Jeremy, thanks for your detailed comments, I will update according to your feedback. See comments embeded please.

--jyh

Jeremy Fitzhardinge wrote:
> Jiang, Yunhong wrote:
>> Jeremy, attached is basic MSI support to PV_dom0.  Please have a
>> look on it.
>>
>> Thanks
>> Yunhong Jiang
>>
>> The pci_wrapper.patch add some hook to pci_bus_type, so that
> Xen will be notified when a PCI device is added to system.
>>  Makefile   |    2 -
>>  pci_wrap.c |   90
> +++++++++++++++++++++++++++++++++++++++++++++++++++++++++++++
>>  2 files changed, 91 insertions(+), 1 deletion(-)
>>
>> The enable_msi.patch add the MSI support to dom0, basically
> it just allocate irq from Xen irq name space.
>>
>>  arch/x86/include/asm/xen/pci.h  |   17 +++++++
>>  arch/x86/kernel/apic/io_apic.c  |   22 +++++++--
>>  arch/x86/xen/apic.c             |    1
>>  drivers/xen/events.c            |   91
> +++++++++++++++++++++++++++++++++++++++-
>>  include/xen/interface/physdev.h |   59 +++++++++++++++++++++++++
>>  5 files changed, 182 insertions(+), 8 deletions(-)
>>
>> The reenable_msi.patch just remove original function that
> disable MSI in xen environment.
>>
>>  arch/x86/xen/apic.c |    2 --
>>  drivers/pci/pci.h   |    2 ++
>>  include/linux/pci.h |    6 ------
>>  3 files changed, 2 insertions(+), 8 deletions(-)
>>
>>
>> Notice:
>> a) Currently the PCI save/restore is broken. The reason is
> because pci_restore_msi_state() in "drivers/pci/msi.c" will
> try to restore the MSI config depends on device's msi msg
> information (i.e. content of msi_desc->msg).

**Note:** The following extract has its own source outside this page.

First-principles data

* Si(nPr)Cl3 adsorbed on dried amorphous SiO2, with strained, exposed Si and 1.4 free OH per nm², coverage 0.69 per nm², intact: r2SCAN+rVV10 (remark: one small patch, and a learned potential made the glass; the surface is metastable, as it has a lower form; at best metastable, as a reacted form is lower in r2SCAN+rVV10) shortest hydrogen bond (O-H···Cl, from the surface's H to the acceptor) 2.55 Å, largest change in Si-Cl bond length on adsorption 0.020 Å
* HCOOH-adsorbed hydroxylated α-Al2O3 (0001) surface, 15.3 bridging OH groups/nm², coverage 0.73 per nm², intact: r2SCAN+rVV10 shortest hydrogen bond (O-H···O, from the adsorbate's H to the acceptor) 1.43 Å, largest change in O-H bond length on adsorption 0.095 Å, largest change in C-O bond length on adsorption -0.042 Å, largest change in C-H bond length on adsorption 0.003 Å
* H2O/β-Si3N4(0001) adsorption system, bare surface, coverage 0.67 per nm², intact: r2SCAN+rVV10 (remark: the search probably missed a loosely bound state; the surface is metastable, as it has a lower form; at best metastable, as a reacted form is lower in r2SCAN+rVV10) shortest hydrogen bond (O-H···N, from the adsorbate's H to the acceptor) 2.01 Å, largest change in O-H bond length on adsorption 0.011 Å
Within r2SCAN+U, TlCrF3 (space group P4/mbm) is found to have a hull distance of 32 meV/atom, a mass per unit volume of 6.77 g/cm3 and a SOC-corrected formation energy of -2.382 eV/atom. Ca₂ScAu₂ (space group P4/mbm, tetragonal) was studied in DFT (r2SCAN), where its reflectance trough wavelength equals 570 nm and its R_min at the reflectivity dip equals 61 %.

However, that
> information is wrong in Xen environment because Xen HV owns
> MSI. I'm still trying to find a method to achieve the
> save/restore without touch the common msi.c code, any
> suggestion is welcome.
>>
>
> You mean because it tries to directly write to pci config
> space, or that
> it writes the wrong thing there?

Because It will try to write to the pci config space directly, and currently it will write a wrong value.
I'm considering to overwrite msi_compose_msg() in arch/x86/kernel/apic/io_apic.c, so that msi_desc->msg will hold the value Xen is using, I hope it will resolve the issue.


>
> What will this affect?  Dom0 S3 suspend/resume?  More?

Yes, suspend/resume.

>
>> b) I notice pci frontend is in a branch. But to support pci
> frontend without touch common PCI function is difficult, I'm
> still considering it.
>>
>
> OK.
>
>> c) I'm not sure if xen's irq space should be same as pirq.
> Basically I think irq is dom0 internal structure, while PIRQ
> is interface between Xen HV/dom0. But seems current
> implementation think these two items are same. I didn't try to
> change it, but that may need improvement.
>
> What do you mean by "Xen's irq space"?  Does it have an irq
> space that's
> distinct from pirqs?  Or do you mean "Linux's irq space"?  At the

Aha, yes, I mean linux's irq space.

> moment, a Linux irq == the gsi, which is a convention I kept for Xen

I suspect if this will always work, because
1) It may not work on x86_32, because gsi is compressed in x86_32, or we will not support that?
2) Even in x86_64, I suspect it may not work still. Currently Xen defined NR_IRQS as 256, unless specified in Rules.mk. So what will happen if the gsi > 256? I suspect the PHYSDEVOP_alloc_irq_vector hypercall will fail.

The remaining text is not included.